§ **Exercise objective**: Each line below from the one containing "Zn -7.046 -3.941 -6.623" through the one containing "Se -1.661 -0.16 -1.561" is to be given again exactly, and no line outside that span.

(Items from a data source)
== == ==
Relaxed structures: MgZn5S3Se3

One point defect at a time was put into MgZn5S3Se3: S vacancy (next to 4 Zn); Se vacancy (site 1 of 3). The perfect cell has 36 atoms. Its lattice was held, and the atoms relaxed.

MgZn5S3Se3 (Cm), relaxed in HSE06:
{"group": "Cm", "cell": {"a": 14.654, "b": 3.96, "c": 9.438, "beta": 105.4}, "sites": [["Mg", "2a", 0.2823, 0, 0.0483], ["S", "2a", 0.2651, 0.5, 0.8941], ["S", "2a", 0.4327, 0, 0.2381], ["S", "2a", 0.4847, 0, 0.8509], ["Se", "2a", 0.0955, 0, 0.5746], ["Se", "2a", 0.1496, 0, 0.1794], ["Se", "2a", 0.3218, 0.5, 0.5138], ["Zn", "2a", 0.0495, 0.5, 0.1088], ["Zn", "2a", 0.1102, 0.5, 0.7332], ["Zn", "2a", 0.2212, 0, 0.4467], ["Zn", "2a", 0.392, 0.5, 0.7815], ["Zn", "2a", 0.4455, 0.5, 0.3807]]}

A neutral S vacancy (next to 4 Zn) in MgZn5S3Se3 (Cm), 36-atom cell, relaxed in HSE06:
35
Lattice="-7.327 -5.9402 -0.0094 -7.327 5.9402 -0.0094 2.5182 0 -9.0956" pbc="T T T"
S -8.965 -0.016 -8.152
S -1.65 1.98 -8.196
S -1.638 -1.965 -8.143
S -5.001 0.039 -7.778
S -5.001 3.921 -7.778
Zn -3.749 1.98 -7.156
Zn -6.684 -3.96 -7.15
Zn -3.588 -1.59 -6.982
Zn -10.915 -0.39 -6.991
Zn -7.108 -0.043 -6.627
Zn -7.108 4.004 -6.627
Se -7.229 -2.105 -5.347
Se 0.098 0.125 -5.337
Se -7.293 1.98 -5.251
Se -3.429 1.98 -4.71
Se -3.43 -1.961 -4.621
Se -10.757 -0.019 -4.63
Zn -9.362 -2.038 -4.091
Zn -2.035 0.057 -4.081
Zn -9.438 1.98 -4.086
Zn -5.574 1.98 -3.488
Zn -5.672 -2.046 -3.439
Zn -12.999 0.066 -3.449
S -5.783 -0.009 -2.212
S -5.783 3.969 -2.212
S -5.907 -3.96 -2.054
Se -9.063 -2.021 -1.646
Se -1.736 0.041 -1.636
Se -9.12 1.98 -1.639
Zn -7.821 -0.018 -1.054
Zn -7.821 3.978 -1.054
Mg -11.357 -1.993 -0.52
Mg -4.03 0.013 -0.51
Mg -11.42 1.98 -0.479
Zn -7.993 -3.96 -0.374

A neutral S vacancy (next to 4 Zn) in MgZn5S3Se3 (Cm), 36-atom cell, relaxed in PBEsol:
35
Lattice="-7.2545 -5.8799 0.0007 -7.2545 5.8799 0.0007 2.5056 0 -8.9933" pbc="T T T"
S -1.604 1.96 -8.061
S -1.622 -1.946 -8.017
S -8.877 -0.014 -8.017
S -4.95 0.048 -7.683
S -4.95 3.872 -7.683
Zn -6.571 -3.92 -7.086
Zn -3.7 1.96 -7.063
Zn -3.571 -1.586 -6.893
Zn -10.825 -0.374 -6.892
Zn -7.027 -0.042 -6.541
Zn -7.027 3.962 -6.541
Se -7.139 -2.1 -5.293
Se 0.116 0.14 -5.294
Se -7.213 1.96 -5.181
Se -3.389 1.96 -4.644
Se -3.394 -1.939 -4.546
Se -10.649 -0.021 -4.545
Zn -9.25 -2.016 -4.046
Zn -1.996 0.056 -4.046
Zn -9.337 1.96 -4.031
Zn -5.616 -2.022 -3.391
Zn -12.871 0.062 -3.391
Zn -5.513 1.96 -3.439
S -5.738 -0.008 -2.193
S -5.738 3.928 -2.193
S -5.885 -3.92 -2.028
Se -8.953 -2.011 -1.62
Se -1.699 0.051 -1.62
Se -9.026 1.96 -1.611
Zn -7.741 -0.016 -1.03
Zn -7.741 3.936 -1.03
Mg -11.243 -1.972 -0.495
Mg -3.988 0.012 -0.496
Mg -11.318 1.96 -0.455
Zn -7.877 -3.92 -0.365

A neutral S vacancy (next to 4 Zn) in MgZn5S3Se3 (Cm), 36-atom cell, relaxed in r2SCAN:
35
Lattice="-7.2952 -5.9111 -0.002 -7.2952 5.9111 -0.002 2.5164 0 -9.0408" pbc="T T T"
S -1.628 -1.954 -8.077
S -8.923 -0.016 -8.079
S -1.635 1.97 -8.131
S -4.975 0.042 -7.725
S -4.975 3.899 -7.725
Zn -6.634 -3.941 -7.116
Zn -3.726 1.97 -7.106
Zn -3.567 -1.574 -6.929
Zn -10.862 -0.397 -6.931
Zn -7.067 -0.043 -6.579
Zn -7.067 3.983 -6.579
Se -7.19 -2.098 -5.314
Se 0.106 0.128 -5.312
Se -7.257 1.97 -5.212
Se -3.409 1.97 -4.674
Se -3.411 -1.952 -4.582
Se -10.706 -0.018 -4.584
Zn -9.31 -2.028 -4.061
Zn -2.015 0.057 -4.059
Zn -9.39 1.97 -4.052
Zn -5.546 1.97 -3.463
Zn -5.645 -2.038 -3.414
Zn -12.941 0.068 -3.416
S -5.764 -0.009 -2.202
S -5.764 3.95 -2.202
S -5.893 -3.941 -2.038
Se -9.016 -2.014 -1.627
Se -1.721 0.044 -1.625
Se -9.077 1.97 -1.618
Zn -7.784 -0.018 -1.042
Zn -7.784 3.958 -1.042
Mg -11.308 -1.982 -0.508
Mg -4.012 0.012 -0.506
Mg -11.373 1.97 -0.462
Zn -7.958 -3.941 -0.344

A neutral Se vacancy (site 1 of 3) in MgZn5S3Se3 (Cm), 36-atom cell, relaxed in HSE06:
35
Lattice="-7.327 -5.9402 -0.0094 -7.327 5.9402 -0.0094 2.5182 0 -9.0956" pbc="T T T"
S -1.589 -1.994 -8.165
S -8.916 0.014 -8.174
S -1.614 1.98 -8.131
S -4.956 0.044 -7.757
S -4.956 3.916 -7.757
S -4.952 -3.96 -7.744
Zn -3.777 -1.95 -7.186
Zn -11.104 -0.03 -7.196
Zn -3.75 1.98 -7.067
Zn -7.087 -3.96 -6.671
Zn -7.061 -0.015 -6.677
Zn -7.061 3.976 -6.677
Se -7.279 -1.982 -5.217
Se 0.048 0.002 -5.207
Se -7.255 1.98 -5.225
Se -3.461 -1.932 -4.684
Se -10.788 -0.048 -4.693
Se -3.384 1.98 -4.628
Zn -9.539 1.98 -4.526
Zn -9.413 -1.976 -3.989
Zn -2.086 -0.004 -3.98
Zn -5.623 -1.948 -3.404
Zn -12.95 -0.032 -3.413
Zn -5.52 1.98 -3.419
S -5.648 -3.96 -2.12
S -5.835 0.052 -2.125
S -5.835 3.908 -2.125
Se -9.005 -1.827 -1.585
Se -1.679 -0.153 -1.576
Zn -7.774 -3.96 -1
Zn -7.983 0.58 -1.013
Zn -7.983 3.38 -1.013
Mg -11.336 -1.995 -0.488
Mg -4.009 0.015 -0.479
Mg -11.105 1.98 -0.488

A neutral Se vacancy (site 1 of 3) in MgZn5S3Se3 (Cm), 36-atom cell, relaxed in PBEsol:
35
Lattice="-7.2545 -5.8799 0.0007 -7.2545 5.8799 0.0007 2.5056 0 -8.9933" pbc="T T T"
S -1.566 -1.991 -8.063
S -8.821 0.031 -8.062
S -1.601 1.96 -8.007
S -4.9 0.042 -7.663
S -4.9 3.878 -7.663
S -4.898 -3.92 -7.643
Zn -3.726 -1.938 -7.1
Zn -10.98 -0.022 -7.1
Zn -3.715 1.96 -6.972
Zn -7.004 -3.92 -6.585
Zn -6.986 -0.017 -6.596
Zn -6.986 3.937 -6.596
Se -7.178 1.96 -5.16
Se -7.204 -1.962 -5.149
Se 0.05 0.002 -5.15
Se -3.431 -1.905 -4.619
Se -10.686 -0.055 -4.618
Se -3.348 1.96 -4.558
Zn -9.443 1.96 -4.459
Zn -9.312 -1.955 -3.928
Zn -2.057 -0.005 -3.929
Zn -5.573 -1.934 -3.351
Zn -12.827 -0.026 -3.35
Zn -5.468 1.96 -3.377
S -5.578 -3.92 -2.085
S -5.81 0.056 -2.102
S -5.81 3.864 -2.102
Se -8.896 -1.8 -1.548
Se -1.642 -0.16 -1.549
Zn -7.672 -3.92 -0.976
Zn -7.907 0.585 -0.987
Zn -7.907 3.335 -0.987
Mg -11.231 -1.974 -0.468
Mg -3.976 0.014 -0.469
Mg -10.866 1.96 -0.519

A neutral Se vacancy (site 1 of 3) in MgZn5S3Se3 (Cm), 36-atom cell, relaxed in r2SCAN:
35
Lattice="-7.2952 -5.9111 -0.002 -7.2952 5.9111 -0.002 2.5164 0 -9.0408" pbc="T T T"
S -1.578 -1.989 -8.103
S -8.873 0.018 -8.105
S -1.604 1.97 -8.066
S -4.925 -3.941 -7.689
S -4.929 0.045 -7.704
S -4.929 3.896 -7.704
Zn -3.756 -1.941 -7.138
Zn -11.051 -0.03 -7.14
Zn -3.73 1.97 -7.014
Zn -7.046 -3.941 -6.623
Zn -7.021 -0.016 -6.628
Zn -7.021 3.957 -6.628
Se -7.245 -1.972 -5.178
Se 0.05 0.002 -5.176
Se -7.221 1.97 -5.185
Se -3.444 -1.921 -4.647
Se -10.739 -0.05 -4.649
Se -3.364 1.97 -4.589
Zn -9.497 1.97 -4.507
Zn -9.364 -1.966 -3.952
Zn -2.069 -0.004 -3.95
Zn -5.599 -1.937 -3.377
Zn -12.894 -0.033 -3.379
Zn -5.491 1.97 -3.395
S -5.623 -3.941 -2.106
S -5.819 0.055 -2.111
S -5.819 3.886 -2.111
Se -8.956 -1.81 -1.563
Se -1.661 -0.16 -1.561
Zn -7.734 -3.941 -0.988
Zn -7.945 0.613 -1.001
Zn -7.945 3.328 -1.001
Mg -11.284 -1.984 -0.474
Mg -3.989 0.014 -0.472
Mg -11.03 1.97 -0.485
== == ==
§ **Answer for the task**:
Zn -7.046 -3.941 -6.623
Zn -7.021 -0.016 -6.628
Zn -7.021 3.957 -6.628
Se -7.245 -1.972 -5.178
Se 0.05 0.002 -5.176
Se -7.221 1.97 -5.185
Se -3.444 -1.921 -4.647
Se -10.739 -0.05 -4.649
Se -3.364 1.97 -4.589
Zn -9.497 1.97 -4.507
Zn -9.364 -1.966 -3.952
Zn -2.069 -0.004 -3.95
Zn -5.599 -1.937 -3.377
Zn -12.894 -0.033 -3.379
Zn -5.491 1.97 -3.395
S -5.623 -3.941 -2.106
S -5.819 0.055 -2.111
S -5.819 3.886 -2.111
Se -8.956 -1.81 -1.563
Se -1.661 -0.16 -1.561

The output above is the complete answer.